The value of the climbs was in the joy of the climb, whether alone or in a team, yet often in popular areas, but done at a different time, in a different season, or just around the corner from where everyone else was.
In a way, our new route on Everest Kangshung Face embodied the same approach, it just happened to be Everest.
The personal reward on these climbs was high and the social value pretty much nil, which also heightened the sense of adventure as it was ours alone.

As much as we can track our every move on expedition through Garmin, post photos to Instagram and detail and post our every move, that is still optional. One can still go quietly and enjoy the serenity and peace of the mountains.
So as the monsoon fades slowly this year, the triumph of Kristin Harila and the ever so sad passing of the inspirational Hilaree Nelson, a host of expeditions move onto the smaller and often more remote peaks of the Himalayas.
While Ama Dablam and the peaks of the Khumbu are well known and often ascended, move to the Annapurna and Dhaulagiri regions and a host of more obscure opportunities open up.
Beyond regulars in the Himalayas, going off to climb Putha Hiunchuli (Dhaulagiri 7, makes it more recognizable perhaps), or Himlung Himal illicites a, what? And where?

As these peaks live in the obscurity of being under 8,000 mètres, they are still big mountains with options for both more accessible routes and desperate first ascents and where more activity has been seen recently. But being a touch lower, they are often below the radar.
The unknown, little traveled peaks are for some climbers a good thing, for others an unrecognizable peak has no appeal. Which may beg the question are you a climber, or do you want to say you have climbed?

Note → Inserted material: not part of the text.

small cells. Those phases were picked from lists of known and predicted crystals by earlier calculations and learned potentials' estimates, so one may have been missed. Unmeasured cells that seem to be only the host with a little of the guest weren't counted."], "on HSE06": ["Our DFT code then relaxed the perfect cell and 13 of the defect's structures in HSE06, on the same lattice but without dispersion forces. The perfect cell's atoms hardly moved. The valence-band top is the perfect cell's highest level, moved by HSE06's step from its k-point to the true top, and the gap of 5.5 eV is HSE06's by our DFT code.", "At each structure's end our DFT code searched for a lower electronic state, with the net spin free. The atoms were held in that search, so it can miss a state that is lower only once they have moved. For the states that count it found none more than 0.03 eV lower.", "At a charge of +2 the defect was also relaxed from the structure and spin that it has in DD-RSH-CAM, which gave no clearly lower state that it holds tightly. At a charge of 0 the defect was also relaxed from the structure and spin that it has in DD-RSH-CAM, which gave no clearly lower state that it holds tightly. At a charge of −2 the defect was also relaxed from the structure and spin that it has in DD-RSH-CAM, which gave no clearly lower state that it holds tightly.", "With r²SCAN+rVV10, VASP also relaxed the states that are stable or nearly so in a larger supercell, of 200 atoms whose images lie 12.5 Å apart, and corrected them likewise. That changed their energies by 0.00 eV at +1, +0.01 eV at 0, +0.04 eV at −1 and +0.04 eV at −2. HSE06 wasn't run in that cell, and its energies at those charges are given the same changes. Any other charge takes the change of the nearest one that was repeated.", "As the Fermi level rises through the gap, the defect's charge goes from +1 to 0, then −1, then −2. (+1/0) lies 1.12 eV above the valence-band top and 4.39 eV below the conduction-band bottom. (0/−1) lies 2.62 eV above the valence-band top and 2.89 eV below the conduction-band bottom. (−1/−2) lies 5.50 eV above the valence-band top and 0.02 eV below the conduction-band bottom.", "Counting from the valence-band top, the study from r²SCAN+rVV10's energies, in the same gap, has (+1/0) at 1.59 eV; (0/−1) at 2.93 eV; (−1/−2) at 5.18 eV.", "At a charge of 0, with two unpaired electrons and 78% of the atoms' spin on one Co, it has 3 N at 1.77 to 1.81 Å, where B had 3 N at 1.44 Å, and lies 1.0 Å off the site. At a charge of +1, with one unpaired electron and 73% of the atoms' spin on one Co, it has 4 N at 1.75 to 2.11 Å, where B had 3 N at 1.44 Å, and lies 1.0 Å off the site. At a charge of −1, with three unpaired electrons and 83% of the atoms' spin on one Co, it has 4 N at 1.85 to 2.14 Å, where B had 3 N at 1.44 Å, and lies 1.2 Å off the site. At a charge of −2, with two unpaired electrons and 85% of the atoms' spin on one Co, it has 4 N at 1.89 to 2.12 Å and 1 B at 2.13 Å, where B had 3 N at 1.44 Å, and lies 1.3 Å off the site.", "The defect's own relaxation in HSE06 gained 0.04 eV at +2, 0.01 eV at +1, 0.02 eV at 0, 0.04 eV at −1, 0.03 eV at −2, 0.05 eV at −3 and 0.06 eV at −4.", "At a charge of 0 the defect can capture an electron from the conduction-band bottom, which frees 2.89 eV. The atoms then move, by 1.5 amu^½ Å in mass-weighted distance, and give 0.50 eV to phonons, so the emission peaks at 2.40 eV. Of that relaxation, 0.14 eV is the correction for the cell's size, mostly for the ions' polarisation beyond it. The motion and its forces are only those within the cell. By the forces that set off that motion, the phonons' mean energy is 132 meV, and so the Huang–Rhys factor is 3.8. That makes the band 0.60 eV wide at half its height in the cold, and 0.61 eV at 300 K. The two states' parabolas cross 2.9 eV up, which is the classical barrier to capture without light. Any error in HSE06's gap passes into these energies. Stiff modes rule the phonons' mean energy, and far softer ones the atoms' motion, so that Huang–Rhys factor can't be trusted. This isn't the light of a transition within Co's own d or f shells, which wasn't calculated. This hybrid's light, as it's calculated here, wasn't checked against measurement.", "Each layer's mean position in its plane was held, since in a supercell one defect can make whole layers slide, as it couldn't in a large crystal. Where Co has a partly filled d or f shell, its levels are less sure, since its starting structures and spins come from semilocal functionals, and a hybrid too can misplace such a shell. That near the conduction-band bottom, and at so high a charge, (−1/−2) may not lie in the gap at all, given the error of the correction for the cell's size.", "HSE06 often makes so wide a gap too narrow, by a few tenths of an eV or, in the widest, by over 2 eV, so levels may lie further from one edge or both than is given, and one just inside the true gap may be missed."], "on DD-RSH-CAM": ["Our DFT code then relaxed the perfect cell and twelve of the defect's structures in DD-RSH-CAM, on the same lattice but without dispersion forces. The perfect cell's atoms hardly moved. The valence-band top is the perfect cell's highest level, moved by DD-RSH-CAM's step from its k-point to the true top, and the gap of 6.7 eV is DD-RSH-CAM's by our DFT code. DD-RSH-CAM's share of exact exchange falls from 100% at short range to 26% at long range, which is the inverse of the crystal's electronic permittivity, and is half way between at 0.3 Å.", "At each structure's end our DFT code searched for a lower electronic state, with the net spin free. The atoms were held in that search, so it can miss a state that is lower only once they have moved. At a charge of +2 the state that counts is that search's, with opposed moments and no net spin, and lies 2.64 eV below the state with no net spin from which the search began, which is part of its gain on relaxing. At a charge of 0 the state that counts is that search's, with four unpaired electrons, and lies 0.40 eV below the state with two unpaired electrons from which the search began, which is part of its gain on relaxing. At a charge of −4 it found a state 1.07 eV lower, with a net moment of 0.0 μB, which isn't counted, since a carrier is in a band or a wide orbital there, which gains too much by exchange with itself in so small a cell.", "At a charge of 0 the defect was also relaxed from the structure and spin that it has in HSE06, which gave no clearly lower state that it holds tightly. At a charge of −2 the defect was also relaxed from the structure and spin that it has in HSE06, which gave no clearly lower state that it holds tightly.", "With r²SCAN+rVV10, VASP also relaxed the states that are stable or nearly so in a larger supercell, of 200 atoms whose images lie 12.5 Å apart, and corrected them likewise. That changed their energies by 0.00 eV at +1, +0.01 eV at 0, +0.04 eV at −1 and +0.04 eV at −2. DD-RSH-CAM wasn't run in that cell, and its energies at those charges are given the same changes. Any other charge takes the change of the nearest one that was repeated.", "As the Fermi level rises through the gap, the defect's charge goes from +1 to 0, then −1, then −2. (+1/0) lies 1.20 eV above the valence-band top and 5.53 eV below the conduction-band bottom. (0/−1) lies 3.21 eV above the valence-band top and 3.52 eV below the conduction-band bottom. (−1/−2) lies 6.69 eV above the valence-band top and 0.04 eV below the conduction-band bottom.", "Counting from the valence-band top, the study from r²SCAN+rVV10's energies, in HSE06's gap of 5.5 eV, has (+1/0) at 1.59 eV; (0/−1) at 2.93 eV; (−1/−2) at 5.18 eV. That puts (+1/0) 3.92 eV, (0/−1) 2.58 eV and (−1/−2) 0.33 eV below HSE06's conduction-band bottom.", "At a charge of 0, with four unpaired electrons and 80% of the atoms' spin on one Co, it has 4 N at 1.80 to 2.13 Å, where B had 3 N at 1.44 Å, and lies 1.0 Å off the site. At a charge of +1, with one unpaired electron and 61% of the atoms' spin on one Co, it has 4 N at 1.88 to 2.12 Å, where B had 3 N at 1.44 Å, and lies 1.1 Å off the site. At a charge of −1, with three unpaired electrons and 90% of the atoms' spin on one Co, it has 4 N at 1.87 to 2.17 Å, where B had 3 N at 1.44 Å, and lies 1.1 Å off the site. At a charge of −2, with two unpaired electrons and 77% of the atoms' spin on one Co, it has 4 N at 1.92 to 2.27 Å and 1 B at 2.25 Å, where B had 3 N at 1.44 Å, and lies 1.1 Å off the site.", "The defect's own relaxation in DD-RSH-CAM gained 2.71 eV at +2, 0.38 eV at +1, 0.54 eV at 0, 0.16 eV at −1, 0.30 eV at −2, 0.80 eV at −3 and 0.11 eV at −4.", "At a charge of 0 the defect can capture an electron from the conduction-band bottom, which frees 3.52 eV. The atoms then move, by 1.3 amu^½ Å in mass-weighted distance, and give 0.47 eV to phonons, so the emission peaks at 3.06 eV. Of that relaxation, 0.14 eV is the correction for the cell's size, mostly for the ions' polarisation beyond it. The motion and its forces are only those within the cell. By the forces that set off that motion, the phonons' mean energy is 142 meV, and so the Huang–Rhys factor is 3.3. That makes the band 0.60 eV wide at half its height in the cold, and 0.61 eV at 300 K. The two states' parabolas cross 5.0 eV up, which is the classical barrier to capture without light. Any error in DD-RSH-CAM's gap passes into these energies. Stiff modes rule the phonons' mean energy, so the Huang–Rhys factor is a lower bound. This isn't the light of a transition within Co's own d or f shells, which wasn't calculated. This hybrid's light, as it's calculated here, wasn't checked against measurement.", "Each layer's mean position in its plane was held, since in a supercell one defect can make whole layers slide, as it couldn't in a large crystal. Where Co has a partly filled d or f shell, its levels are less sure, since its starting structures and spins come from semilocal functionals, and a hybrid too can misplace such a shell. That near the conduction-band bottom, and at so high a charge, (−1/−2) may not lie in the gap at all, given the error of the correction for the cell's size."]}, "run_times": ["HSE06 single point, with a search for lower states, in our DFT code (96 atoms): 127 s on 8 vCPUs (AMD EPYC).", "HSE06 relaxation, with a search for lower states, in our DFT code, 2 runs (96 atoms): 59 to 896 s each on 8 vCPUs (AMD EPYC, Intel Xeon).", "HSE06 band edges of the host in our DFT code (4 atoms): 4 s on 16 vCPUs (AMD EPYC).", "HSE06 relaxation, with a search for lower states, in our DFT code, 13 runs (96 atoms): 17 to 56 s each on one H200.", "DD-RSH-CAM single point, with a search for lower states, in our DFT code (96 atoms): 214 s on 8 vCPUs (AMD EPYC).", "DD-RSH-CAM relaxation, with a search for lower states, in our DFT code, 2 runs (96 atoms): 92 to 891 s each on 8 vCPUs (AMD EPYC).", "DD-RSH-CAM band edges of the host in our DFT code (4 atoms): 5 s on 16 vCPUs (AMD EPYC).", "DD-RSH-CAM relaxation, with a search for lower states, in our DFT code, 12 runs (96 atoms): 42 to 142 s each on one H200.", "HSE06 single point, with a search for lower states, in our DFT code (96 atoms): 12 s on one H200.", "DD-RSH-CAM single point, with a search for lower states, in our DFT code (96 atoms): 25 s on one H200.", "HSE06 single point of a reference in our DFT code, 2 runs (2 to 12 atoms): 19 to 349 s each on 8 vCPUs (AMD EPYC).", "r²SCAN+rVV10 single point, with a search for lower states, in our DFT code, 5 runs (96 atoms): 48 to 121 s each on 8 vCPUs (AMD EPYC).", "r²SCAN+rVV10 single point of a reference in our DFT code, 2 runs (2 to 12 atoms): 7 to 22 s each on 8 vCPUs (AMD EPYC)."]}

As Reinhold Messier explained it to Jim Clash writing for Forbes, following the normal route up the ropes is very much an activity like skiing down the piste, (ski run for my American readers). You are either on piste or off piste.
As we head for the heights of Himlung Himal, we will inevitably be obscure and with the team virtually devoid of social media activity, low profile.

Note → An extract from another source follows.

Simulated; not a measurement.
{"formula": "La2O3", "space_group": "Ia-3", "property": "formation and cohesive energy", "units": {"formation energy": "eV per atom", "cohesive energy": "eV per atom"}, "notes": ["The measured volume is a single paper's, mostly at room temperature, and other papers' can differ from it by 1 or 2%.", "These energies are for 0 K, without zero-point motion, and without spin–orbit coupling unless their method names it.", "The starting structure is a calculated one from the Materials Project, with 40 atoms in the primitive cell.", "A method without structure_from relaxed the crystal itself. Its time sums all of its runs on this crystal, with any search of magnetic orders. A method with structure_from starts from that ground state, whose runs its time leaves out, and so does one with relaxed_again_from, which then relaxes the crystal by its own method. Runs on elements and free atoms, which many crystals share, are mostly left out too. Machines differ, so like runs' times can differ severalfold. K-points are counted before symmetry."], "calculated": {"learned potentials": [{"method": "MACE-MPA-0 (a learned potential that was trained on PBE), at its own relaxed structure and not DFT's", "program": "UPET 0.3.1; MACE 0.3.16; ASE 3.30", "values": {"formation energy": -3.416}, "vCPU_hours": 0.5, "longest_run": "The learned potentials MACE-MPA-0, PET-MAD, PET-OMat and PET-OMATPES, relaxation in each (25 atoms): 65 s on 4 vCPUs (AMD EPYC)", "time_is_shared_with": ["PET-MAD", "PET-OMATPES", "PET-OMat"]}, {"method": "PET-MAD (a learned potential that was trained on r²SCAN), at its own relaxed structure and not DFT's", "program": "UPET 0.3.1; MACE 0.3.16; ASE 3.30", "values": {"formation energy": -3.685}, "vCPU_hours": 0.5, "longest_run": "The learned potentials MACE-MPA-0, PET-MAD, PET-OMat and PET-OMATPES, relaxation in each (25 atoms): 65 s on 4 vCPUs (AMD EPYC)", "time_is_shared_with": ["PET-OMATPES", "PET-OMat", "MACE-MPA-0"]}, {"method": "PET-OMat (a learned potential that was trained on PBE), at its own relaxed structure and not DFT's", "program": "UPET 0.3.1; MACE 0.3.16; ASE 3.30", "values": {"formation energy": -3.458}, "vCPU_hours": 0.5, "longest_run": "The learned potentials MACE-MPA-0, PET-MAD, PET-OMat and PET-OMATPES, relaxation in each (25 atoms): 65 s on 4 vCPUs (AMD EPYC)", "time_is_shared_with": ["PET-MAD", "PET-OMATPES", "MACE-MPA-0"]}, {"method": "PET-OMATPES (a learned potential that was trained on r²SCAN), at its own relaxed structure and not DFT's", "program": "UPET 0.3.1; MACE 0.3.16; ASE 3.30", "values": {"formation energy": -3.709}, "vCPU_hours": 0.5, "longest_run": "The learned potentials MACE-MPA-0, PET-MAD, PET-OMat and PET-OMATPES, relaxation in each (25 atoms): 65 s on 4 vCPUs (AMD EPYC)", "time_is_shared_with": ["PET-MAD", "PET-OMat", "MACE-MPA-0"]}], "the local density approximation": [{"method": "LDA", "program": "our DFT code", "notes": ["Its PAW files were made for PBE, and in tests two programs' LDA formation energies typically differed by 0.01 eV per atom, and by 0.02 in oxides."], "values": {"formation energy": -3.699}, "volume_above_measured_percent": -5.8, "vCPU_hours": 0.53, "longest_run": "Our DFT code, LDA single point with band energies (40 atoms, 3×3×3 k-mesh, bands at 19 k-points): 56 s on 16 vCPUs (Intel Xeon)"}], "GGAs": [{"method": "BLYP", "program": "our DFT code", "values": {"formation energy": -3.597}, "volume_above_measured_percent": 3.2, "vCPU_hours": 0.48, "longest_run": "Our DFT code, BLYP single point (40 atoms, 3×3×3 k-mesh, spin-polarised): 60 s on 4 vCPUs (Intel Xeon)"}, {"method": "PBE", "program": "VASP 6.6.1", "values": {"formation energy": -3.427}, "volume_above_measured_percent": -0.4}, {"method": "PBE", "program": "our DFT code", "values": {"formation energy": -3.417}, "volume_above_measured_percent": -0.3, "vCPU_hours": 0.51, "longest_run": "Our DFT code, PBE single point (40 atoms, 3×3×3 k-mesh, spin-polarised): 57 s on 4 vCPUs (Intel Xeon)"}, {"method": "PBEsol", "program": "our DFT code", "values": {"formation energy": -3.46}, "volume_above_measured_percent": -3.6, "vCPU_hours": 0.42, "longest_run": "Our DFT code, PBEsol single point (40 atoms, 3×3×3 k-mesh, spin-polarised): 60 s on 4 vCPUs (Intel Xeon)"}, {"method": "PBEsol", "program": "VASP 6.6.1", "values": {"formation energy": -3.474}, "volume_above_measured_percent": -3.8}, {"method": "revPBE", "program": "our DFT code", "values": {"formation energy": -3.288}, "volume_above_measured_percent": 1.5, "vCPU_hours": 0.63, "longest_run": "Our DFT code, revPBE single point (40 atoms, 3×3×3 k-mesh, spin-polarised): 59 s on 4 vCPUs (Intel Xeon)"}, {"method": "RPBE", "program": "our DFT code", "values": {"formation energy": -3.283}, "volume_above_measured_percent": 2.1, "vCPU_hours": 0.5, "longest_run": "Our DFT code, RPBE single point (40 atoms, 3×3×3 k-mesh, spin-polarised): 61 s on 4 vCPUs (Intel Xeon)"}], "GGAs with dispersion forces": [{"method": "BEEF-vdW", "program": "VASP 6.6.1", "values": {"formation energy": -3.479}, "volume_above_measured_percent": 1.0}, {"method": "optB86b-vdW", "program": "VASP 6.6.1", "values": {"formation energy": -3.588}, "volume_above_measured_percent": -2.1}, {"method": "optB88-vdW", "program": "VASP 6.6.1", "values": {"formation energy": -3.69}, "volume_above_measured_percent": -1.0}, {"method": "PBE+D3", "program": "our DFT code", "values": {"formation energy": -3.473}, "volume_above_measured_percent": -2.1, "vCPU_hours": 0.64, "longest_run": "Our DFT code, PBE+D3 single point with band energies (40 atoms, 3×3×3 k-mesh, bands at 19 k-points): 60 s on 16 vCPUs (Intel Xeon)"}, {"method": "rev-vdW-DF2", "program": "VASP 6.6.1", "values": {"formation energy": -3.582}, "volume_above_measured_percent": -1.8}, {"method": "revPBE+D3", "program": "our DFT code", "values": {"formation energy": -3.401}, "volume_above_measured_percent": -2.0, "vCPU_hours": 0.49, "longest_run": "Our DFT code, revPBE+D3 single point (40 atoms, 3×3×3 k-mesh, spin-polarised): 60 s on 4 vCPUs (Intel Xeon)"}, {"method": "rVV10", "program": "VASP 6.6.1", "values": {"formation energy": -3.621}, "volume_above_measured_percent": 1.0}, {"method": "vdW-DF-cx", "program": "VASP 6.6.1", "values": {"formation energy": -3.519}, "volume_above_measured_percent": -3.0}, {"method": "vdW-DF2", "program": "VASP 6.6.1", "values": {"formation energy": -3.8}, "volume_above_measured_percent": 5.1}, {"method": "vdW-DF3-opt2", "program": "VASP 6.6.1", "values": {"formation energy": -3.612}, "volume_above_measured_percent": -2.2}, {"method": "BEEF-vdW, with its ensemble's spread", "program": "VASP 6.6.1", "relaxed_again_from": "r²SCAN", "uncertainty_of_the_calculation": {"formation energy": 0.29}, "values": {"formation energy": -3.479}}], "meta-GGAs": [{"method": "LAK", "program": "VASP 6.6.1", "values": {"formation energy": -3.699}, "volume_above_measured_percent": 1.5, "notes_on_the_results": {"notes": ["Its formation energy is from double hcp La (space group P6_3/mmc, antiferromagnetic in LAK, unlike the real metal) and O₂ molecules."]}}, {"method": "MS2", "program": "VASP 6.6.1", "values": {"formation energy": -3.5}, "volume_above_measured_percent": -2.9}, {"method": "revTPSS", "program": "VASP 6.6.1", "notes": ["In our tests this functional took one or more elements, which it isn't run on, to energies that seem too low by over 0.1 eV per atom. A compound could do the same."], "values": {"formation energy": -3.425}, "volume_above_measured_percent": -1.4}, {"method": "r²SCAN", "program": "our DFT code", "values": {"formation energy": -3.68, "cohesive energy": 6.96}, "volume_above_measured_percent": -1.1, "vCPU_hours": 0.39, "longest_run": "Our DFT code, r²SCAN single point with band energies (40 atoms, 3×3×3 k-mesh, bands at 25 k-points): 20 s on 16 vCPUs (AMD EPYC)"}, {"method": "r²SCAN", "program": "ABINIT 10.8.3", "notes": ["With this program's PAW files, the formation energies of some oxides, nitrides and fluorides lay 0.04 to 0.07 eV per atom from another program's in tests."], "values": {"formation energy": -3.648}, "volume_above_measured_percent": -0.4}, {"method": "r²SCAN+D3", "program": "our DFT code", "values": {"formation energy": -3.71}, "volume_above_measured_percent": -1.9, "vCPU_hours": 0.56, "longest_run": "Our DFT code, r²SCAN+D3 single point with band energies (40 atoms, 3×3×3 k-mesh, bands at 19 k-points): 39 s on 16 vCPUs (Intel Xeon)"}, {"method": "r²SCAN+D4", "program": "our DFT code", "values": {"formation energy": -3.729}, "volume_above_measured_percent": -1.8, "vCPU_hours": 0.63, "longest_run": "Our DFT code, r²SCAN+D4 single point (40 atoms, 3×3×3 k-mesh, spin-polarised): 39 s on 16 vCPUs (Intel Xeon)"}, {"method": "r²SCAN+rVV10", "program": "our DFT code", "values": {"formation energy": -3.716, "cohesive energy": 7.12}, "volume_above_measured_percent": -2.0, "vCPU_hours": 0.33, "H100_GPU_hours": 0.00094, "longest_run": "Our DFT code, r²SCAN+rVV10 single point with band energies (40 atoms, 3×3×3 k-mesh, bands at 19 k-points): 77 s on 4 vCPUs (Intel Xeon)"}, {"method": "SCAN", "program": "VASP 6.6.1", "values": {"formation energy": -3.728}, "volume_above_measured_percent": -2.1}], "hybrid functionals": [{"method": "B3LYP", "program": "our DFT code", "values": {"formation energy": -3.752}, "volume_above_measured_percent": 1.1, "vCPU_hours": 1.0, "longest_run": "Our DFT code, B3LYP relaxation (40 atoms, 2×2×2 k-mesh, 5 steps): 48 s on 16 vCPUs (AMD EPYC)"}, {"method": "HSE06", "program": "our DFT code", "values": {"formation energy": -3.532}, "volume_above_measured_percent": -1.9, "vCPU_hours": 0.87, "H100_GPU_hours": 0.00091, "longest_run": "Our DFT code, HSE06 relaxation (40 atoms, 2×2×2 k-mesh, 4 steps): 78 s on 16 vCPUs (Intel Xeon)"}, {"method": "HSE06+D3", "program": "our DFT code", "values": {"formation energy": -3.587}, "volume_above_measured_percent": -4.4, "vCPU_hours": 1.4, "longest_run": "Our DFT code, HSE06+D3 relaxation (40 atoms, 2×2×2 k-mesh, 5 steps): 2.4 min on 16 vCPUs (Intel Xeon)"}, {"method": "HSEsol", "program": "our DFT code", "values": {"formation energy": -3.59}, "volume_above_measured_percent": -4.0, "vCPU_hours": 6.9, "longest_run": "Our DFT code, HSEsol relaxation (40 atoms, 2×2×2 k-mesh, 6 steps): 19 min on 16 vCPUs (Intel Xeon)"}, {"method": "PBE0", "program": "our DFT code", "values": {"formation energy": -3.57}, "volume_above_measured_percent": -1.8, "vCPU_hours": 1.7, "longest_run": "Our DFT code, PBE0 relaxation (40 atoms, 2×2×2 k-mesh, 4 steps): 3.6 min on 16 vCPUs (Intel Xeon)"}, {"method": "r²SCAN0", "program": "our DFT code", "values": {"formation energy": -3.748}, "volume_above_measured_percent": -2.0, "vCPU_hours": 1.5, "longest_run": "Our DFT code, r²SCAN single point with band energies (40 atoms, 3×3×3 k-mesh, bands at 25 k-points): 98 s on 16 vCPUs (Intel Xeon)"}, {"method": "r²SCANh", "program": "our DFT code", "values": {"formation energy": -3.709}, "volume_above_measured_percent": -1.4, "vCPU_hours": 0.94, "longest_run": "Our DFT code, r²SCANh relaxation (40 atoms, 2×2×2 k-mesh, 4 steps): 61 s on 16 vCPUs (Intel Xeon)"}], "quantum Monte Carlo and coupled clusters": [{"method": "diffusion Monte Carlo", "program": "QMCPACK 4.4.0; Quantum ESPRESSO 7.5", "structure_from": "r²SCAN", "uncertainty_of_the_calculation": {"cohesive energy": 0.08}, "notes": ["Spin–orbit coupling, which is left out, lowers the free atoms by about 0.03 eV per atom, by measured or calculated levels, so the cohesive energy of La₂O₃ is too high by up to about that much, here and in a functional alike."], "values": {"cohesive energy": 7.2}, "notes_on_the_results": {"notes": ["In our tests, repeated runs of single compounds of Sc, Y and La differed by up to about 0.2 eV per atom, so the cohesive energy of La₂O₃ may be less sure than its error suggests."]}}]}, "without_a_value": [{"methods": ["HSE06 in VASP", "r²SCAN in VASP"], "why": "It gave no result. The electrons did not reach self-consistency."}, {"methods": ["AM05 in VASP"], "why": "It ran, and gave no value of this that we count. Its report says: Elemental O couldn't be calculated in AM05, so there is no formation energy."}, {"methods": ["r²SCAN-L in VASP"], "why": "Our set-up doesn't run it."}, {"methods": ["OFR2 in VASP"], "why": "Our set-up doesn't run it."}, {"methods": ["AFQMC on cohesion, on r²SCAN in our DFT code"], "why": "Our set-up doesn't run it: AFQMC isn't set up for La, for want of an atomic dataset with which its Hartree–Fock and RPA parts are known to be sound."}, {"methods": ["the RPA on formation and cohesion, on r²SCAN in our DFT code"], "why": "Our set-up doesn't run it: For the cell of this crystal, with 40 atoms in 737 Å³, one of the RPA's runs could outlast the 20 hours on 32 vCPUs that a run is given here. The time also goes by a cell's electrons and its symmetry."}]}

Our most well known member is probably our Sirdar Pem Chhiri, who I’ve climbed Everest with and who recently was on the successful winter ascent of K2. With great climbing skills, a low key manner and a very welcome humble demeanor he is the ideal compliment to our obscurity.
The monsoon which has never left and disappointed so many on Manaslu is yet to fully fade, but suns are now popping out from our weather reports timed for our arrival in Base Camp.
It will be a welcome return to the heights, high in the Himalayas, to peer again over into Tibet and to climb up into the darkness and onto the summit ridge for sunshine. It won’t be a first or last ascent, it won’t elicit a headline.
It should provide some great climbing, some good laughs with a personable and strong team and perhaps should we be fortunate, a 7,000 meter summit.
And in the end, what could be better?